READING TEXT ->
Has lockdown affected your lift-game? You’re not alone! With gyms closed, we’ve relied on resistance training such as bands, running challenges and at-home HIIT workouts to get our fitness fix. But without our beloved squat rack and a choice of dumbbells to get those muscles pumping, it’s safe to say our strength has taken a hit.

 

 

Now, you might not be hitting any PBs anytime soon, but, thanks to Personal Trainer and Team Grenade® Athlete Nathan Williams, you could claw back that lost muscle strength faster than you think! Here are Nathan’s top tips on how you can increase your strength in the gym following lockdown:

 

 

  • Stretch your muscle to increase mobilisation
  • Lower reps for a low intensity workout
  • Use machines rather than free weights

 

Lockdown brought our training to a sudden halt; some of us have done everything we could to maintain our regime, gathering any piece of equipment we could to mimic our gym workouts. Sadly, a few of us have fallen off the bandwagon, with resistance bands and home workouts just not cutting it and motivation at an all-time low. But, good news! Lockdown is easing and we might not have to do another banded workout ever again! The opening of gyms is just around the corner and we can almost taste that first lift of a dumbbell. But, the question is, where do you start after such a long time away from the gym?!

 

 

Unfortunately, not many of us will be able to pick up where we left off. You’ll likely need to accept that you’ll have lost some muscle mass and strength and may be a little rusty with your movement patterns and how you execute certain lifts.

 

 

This probably isn’t what you want to hear but, don’t worry, not all hope is lost because muscle memory is a thing! Research shows that it is easier to regain lost muscle and strength in a much shorter time than it took to initially gain it. So, think about those newbie gains you experienced but this time, you’re likely to achieve them even faster.

 

 

Below are the ways I recommend you build up your strength and go after those long-lost gains!

 

 

 

 

 

 

1) Mobilisation is key

 

 

This has got to be my first and most important point, as I want you to get results quickly, but I don't want you to get injured in the process! You've gone from beasting the gym to spending the majority of your days seated at the computer (probably on yet another Zoom call) or slouched in front of the TV watching the latest Netflix series. If you’ve been spending the majority of your day in positions that your body is not used to, it will start to create imbalances in your body. Some muscles will get weaker, while some will get tighter, so expecting your body to perform as it used to just isn't realistic. If you've been spending a lot more time seated and lying down, my advice is to regularly take your body through mobility exercises and stretches before you workout. This will wake up those muscles and joints, loosen any muscles that will restrict your movement and increase blood flow to the body to prepare you for activity. Mobilising your muscles will help contribute towards your lifts and get your strength back where it was.

DIRECTIONS FOR THIS TASK -> According to the text on regaining gym strength after lockdown, what does Nathan Williams advise using rather than free weights? Please answer in a few words.

RECORDS ->
First-principles data

At the r²SCAN level, Sr2ZrTiO6 [P21/c] (remark: doubtful) shows an orientationally averaged effective hole mass (harmonic average) of 2.563 m_e.
At the r²SCAN level, Ti₂BaO₅ [C2/m, monoclinic] shows an orientationally averaged effective hole mass (harmonic average) of 3.204 m_e.
At the PBEsol level, alpha-WO₃ [P4/ncc, tetragonal] (+1.5% uniaxial strain along [001], other dimensions held) (remark: doubtful) shows an orientationally averaged effective hole mass (harmonic average) of 4.418 m_e.
At the PBEsol level, Bi₂CuAgO₂Se₂ [P4̄m2, tetragonal] (remark: doubtful: the gap is so narrow that the bands may be inverted) shows an orientationally averaged effective hole mass (harmonic average) of 0.401 m_e.
At the AM05 level, HgCdMg₂SeTe₃ [Pm, monoclinic] shows an orientationally averaged effective hole mass (harmonic average) of 0.364 m_e.
At the LDA level, C₁₄H₈N₂ [P2₁, monoclinic] (at 1.5 GPa) (remark: doubtful: this method may have relaxed the cell to another structure than the given one) shows an orientationally averaged effective hole mass (harmonic average) of 2.195 m_e.
According to LDA, C₅FeO₅ [C2/c, monoclinic] (remark: doubtful) has an orientationally averaged effective hole mass (harmonic average) of 7.556 m_e.
At the rev-vdW-DF2 level, Pb₅Se₂I₆ [C2/m, monoclinic] (on the lattice of Pb5S2I6) (remark: doubtful) shows an orientationally averaged effective hole mass (harmonic average) of 0.665 m_e.
At the vdW-DF-cx level, GaInZnSe₃Te [P1, triclinic] (P1 order with 67% unlike pairs) shows an orientationally averaged effective hole mass (harmonic average) of 0.325 m_e.
At the PBEsol level, wolframite-type InVO4 [P2/c] shows an orientationally averaged effective hole mass (harmonic average) of 1.129 m_e.
At the rSCAN level, LaFCl2 [R3m] (+1% uniaxial strain along [1-100]) shows an orientationally averaged effective hole mass (harmonic average) of 1.316 m_e.
According to LDA, PtN2 [Pa-3] (+0.8% biaxial strain in the (001) plane) (remark: doubtful) has an orientationally averaged effective hole mass (harmonic average) of 0.253 m_e.
According to GLLB-SC, B7As3Sb4 [R3] (-3.6% biaxial strain in the (0001) plane) has an orientationally averaged effective hole mass (harmonic average) of 0.246 m_e.
According to PBEsol, AgLiB₂S₄ [I4̄, tetragonal] (+1.12% shear strain between [110] and [001]) (remark: doubtful) has an orientationally averaged effective hole mass (harmonic average) of 0.986 m_e.
At the PBEsol+U level, Sn₂HfBaO₆ [P4mm, tetragonal] (remark: doubtful) shows an orientationally averaged effective hole mass (harmonic average) of 1.742 m_e.
At the SOGGA level, WMo2Se4Te2 [P3m1] (+1.2% uniaxial strain along [11-20]) shows an orientationally averaged effective hole mass (harmonic average) of 0.640 m_e.
At the r²SCAN level, TaBiSr₂O₆ [Fm3̄m, cubic] shows an orientationally averaged effective hole mass (harmonic average) of 0.347 m_e.
According to r2SCAN+D4, C₆H₅FN₂ [P1̄, triclinic] (at 1.5 GPa) (remark: doubtful) has an orientationally averaged effective hole mass (harmonic average) of 4.220 m_e.
At the TASK level, Zn₂PbO₃ [Immm, orthorhombic] shows an orientationally averaged effective hole mass (harmonic average) of 0.965 m_e.
According to PBEsol, ZrAl₂BaO₆ [P4/mmm, tetragonal] has an orientationally averaged effective hole mass (harmonic average) of 1.873 m_e.
At the mTASK level, a two-dimensional crystal of ScGeBiTe₄ shows an orientationally averaged effective hole mass (harmonic average) of 0.431 m_e.
At the rev-vdW-DF2 level, Ge₂ZnO₃ [P2₁/m, monoclinic] shows an orientationally averaged effective hole mass (harmonic average) of 1.162 m_e.
According to r2SCAN+rVV10, C₂Cl₆Zn [P2₁/c, monoclinic] (at 2 GPa) (remark: doubtful) has an orientationally averaged effective hole mass (harmonic average) of 1.747 m_e.
According to MS-PBEl, Ca₂Sr₂Sb₂S [I4/mmm, tetragonal] has an orientationally averaged effective hole mass (harmonic average) of 0.389 m_e.
According to r²SCAN, tetragonal SiS2 [I-42d] (at 6 GPa) has an orientationally averaged effective hole mass (harmonic average) of 1.002 m_e.
At the r2SCAN+D3(BJ) level, GeH3Cl [Cmc21] (-1% biaxial strain in the (001) plane) (remark: doubtful) shows an orientationally averaged effective hole mass (harmonic average) of 1.430 m_e.
At the LDA level, Si3GeS8 [I-42m] shows an orientationally averaged effective hole mass (harmonic average) of 0.888 m_e.
According to TM, TiZrGe₂O₈ [I4̄, tetragonal] (+2.4% biaxial strain in the (001) plane) has an orientationally averaged effective hole mass (harmonic average) of 0.985 m_e.
At the LDA level, C₁₄H₁₂O₈S₄ [P1̄, triclinic] (+3.6% uniaxial strain along [100], other dimensions held) (remark: doubtful) shows an orientationally averaged effective hole mass (harmonic average) of 2.367 m_e.
At the HLE17 level, CaRbSbBr₆ [P3̄1m, trigonal] shows an orientationally averaged effective hole mass (harmonic average) of 2.693 m_e.
At the PBEsol level, AlGa2N3 [Cmc21] (-1.5% uniaxial strain along [001]) shows an orientationally averaged effective hole mass (harmonic average) of 0.542 m_e, an E(ε) − E(0) of 2.754 meV atom⁻¹ and an applied uniaxial stress (σ > 0 for tension) of -5.179 GPa.
According to GLLB-SC, Ga₂In₄Se₅S [P3m1, trigonal] (at 6 GPa) has an orientationally averaged effective hole mass (harmonic average) of 0.239 m_e.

First-principles data

DFT (PBEsol) gives gadolinium-doped ZrO₂, antipolar orthorhombic phase (Pbca), 18.8% of cation sites doped, 4.69% of oxygen sites vacant as compensation (zero stress, one Zr₂₆Gd₆O₆₁ special quasirandom structure (SQS)) (remark: not checked against measurements; the polar phase is strongly distorted; a more distorted form of the stress-free polar phase is lower; the antipolar phase is strongly distorted; a more distorted form of the stress-free antipolar phase is lower) an energy relative to the polar Pca21 phase of -11.7 meV per formula unit.

r²SCAN+rVV10 gives an inhibitor layer of (tert-butyl)(dimethylamino)dimethylsilane (bound by SiMe2(tBu)(NMe2) + H* → SiC6H15* + C2H7N) on amorphous HfO₂ with 6.7 OH/nm² (inhibitor coverage 0.8 nm⁻² (molecules), 1.19 nm² cell) (remark: one patch of a glass that a learned potential made; this layer may not form) a fraction of the surface covered by the molecules' van der Waals spheres of 0.33, a diameter of the widest opening of 8.2 Å and a mean height of the molecules' top atoms above the surface of 4.9 Å.

HISS gives O vacancy with added H near the amorphous HfO₂/amorphous InGa₃Zn₂O₈ interface (within non-crystalline InGa₃Zn₂O₈, 0.7 Å from interface no. 2) (remark: one site in one model; a lower structure may be missing; not checked against measurements) a binding energy (positive if bound) relative to a free H atom (Fermi level at the CBM of amorphous InGa3Zn2O8) of 2.54 eV.

ωB97M-V//ωB97X-D3(BJ) predicts that the gas-phase DEA channel ZnH(CH=CH2) + e⁻ → ZnH⁻ + C₂H₃ (remark: not checked against measurements) has a thermochemical threshold energy at 0 K of 2.64 eV.

DD-r²SCAN gives the carbon–vacancy pair (C_Si–V_Si) in Si (in the lowest-lying minimum on its diffusion path) (remark: a rival form or path lies close; the same calculation in r2SCAN missed its lab check) a lowest principal value of the elastic dipole (positive if it expands the crystal) (charge -1, Fermi level at the valence band top) of -35.4 eV, a middle principal value of the elastic dipole (positive if it expands the crystal) (charge -1, Fermi level at the valence band top) of -18.5 eV and a highest principal value of the elastic dipole (positive if it expands the crystal) (charge -1, Fermi level at the valence band top) of -4.5 eV.

r²SCAN molecular dynamics gives one impact of a neutral 25 eV Ar atom on bare Mo(110) (incident along the normal, on a line that passes 1.56 Å from Mo at the top and 1.68 Å from Mo at the top, slab at 0 K, depths below the host's highest atom, negative above it) (remark: one trajectory, not a mean) a gain in potential energy (at 1.2 fs) of -0.03 eV, a gain in potential energy (at 7.1 fs) of 0.04 eV, a gain in potential energy (at 13 fs) of 0.38 eV, a gain in potential energy (at 19 fs) of 1.52 eV, a gain in potential energy (at 25.3 fs) of 5.35 eV and a gain in potential energy (at 32.8 fs) of 14.13 eV.

PBE0-D3(BJ)//ωB97X-D3(BJ) gives the gas-phase dissociative ionization e⁻ + InCpCl2 → InCpCl⁺ (rearranged) + Cl + 2 e⁻ (remark: not checked against measurements) a thermochemical threshold energy at 0 K of 10.42 eV.

rev-vdW-DF2 gives the reaction CCH2CH2CCCHCHC* + O* → CCHCH2CCCHCHC* + OH* on Ru(0001) (remark: not checked against measurements) a reaction energy (each species adsorbed separately) of 0.59 eV.

r²SCAN-D4//ωB97X-D3(BJ) predicts that the gas-phase silylation Cu(acac)2 + SiH4 → Cu(SiH3)(acac) + Hacac (Hacac: acetylacetone (enol), acac: acetylacetonate) (remark: not checked against measurements) has a reaction enthalpy at 298 K of 120.4 kJ/mol.

DFT (r2SCAN) predicts that F at a vacancy trap on the Al sublattice of RuAl (space group Pm3̄m, no. 221) (2 Al and 2 Ru neighbouring F, after migration of one Ru from its own sublattice to that of Al) has a Bader charge of F of -0.93 e and a Bader volume of F of 10.3 Å³.

ωB97M-V//ωB97X-D3(BJ) predicts that the gas-phase ion-pair formation e⁻ + Et2O → CH3CH2OCH2CH2⁺ (rearranged) + H⁻ + e⁻ (parent molecule: diethyl ether) (remark: not checked against measurements) has a thermochemical threshold energy at 0 K of 9.29 eV.

r²SCAN+rVV10 predicts that the reaction La* + 3 F* + DME(g) → La vacancy + LaF3(DME)(g) (DME = 1,2-dimethoxyethane) at a top La atom (originally bonded to 9 F) on (0001) facet of LaF₃ (periodic surface cell, 1.33 nm² in area) (remark: not checked against measurements) has an overall reaction energy per atom removed of 4.80 eV.

ωB97M-V//r²SCAN+rVV10 gives the reaction Zr* + NbCl5(g) → [1 Nb in Zr's place, with 1 Cl adsorbed]* + ZrCl4(g) at a top Zr atom (originally bonded to 6 O) on bare m-ZrO₂(1̄11) surface (periodic surface cell, 1.33 nm² in area) (remark: not checked against measurements) a reaction energy of the conversion of -1.35 eV.

RPBE on r²SCAN+rVV10 geometries predicts that free-standing monolayer 1H-MoS₂ with one Nb_Mo substitutional defect and one adsorbed Ru atom (remark: the same calculation in r2SCAN+rVV10 missed its lab check) has a binding energy (at its deepest site, against the free atom, positive if bound) of 3.24 eV, an energy relative to the free atom (at the transition state for passing through) of 0.25 eV, an energy relative to an adatom on the pristine sheet (at its deepest site) of -0.98 eV and an energy relative to an adatom on the pristine sheet (at the transition state for passing through) of 2.51 eV.

B3LYP-D4/C-PCM gives the aqueous cleavage of the Si-H bond of Si(OSiH3)3-H (a cluster model of silicon's native oxide) by water (helped by H3PO4) (associative pathway, 3 additional explicit waters, etchant concentration 1 mol/L) (remark: this method missed its lab check) a Gibbs energy rise at 25 °C (between the two points that set ωB97M-V's barrier) of 121.5 kJ/mol.

r²SCAN molecular dynamics gives one impact of a neutral 25 eV Cl atom on adsorbate-free W(110) (normal incidence, impact parameters 0.87 Å to top-layer W and 0.84 Å to W at depth 2.1 Å, slab at 0 K, depth measured from the topmost host atom, positive inward) (remark: one trajectory, not a mean) a gain in potential energy (at 110.6 fs) of 7.26 eV and a gain in potential energy (at 278.6 fs) of 4.19 eV.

RESULT -> Machines.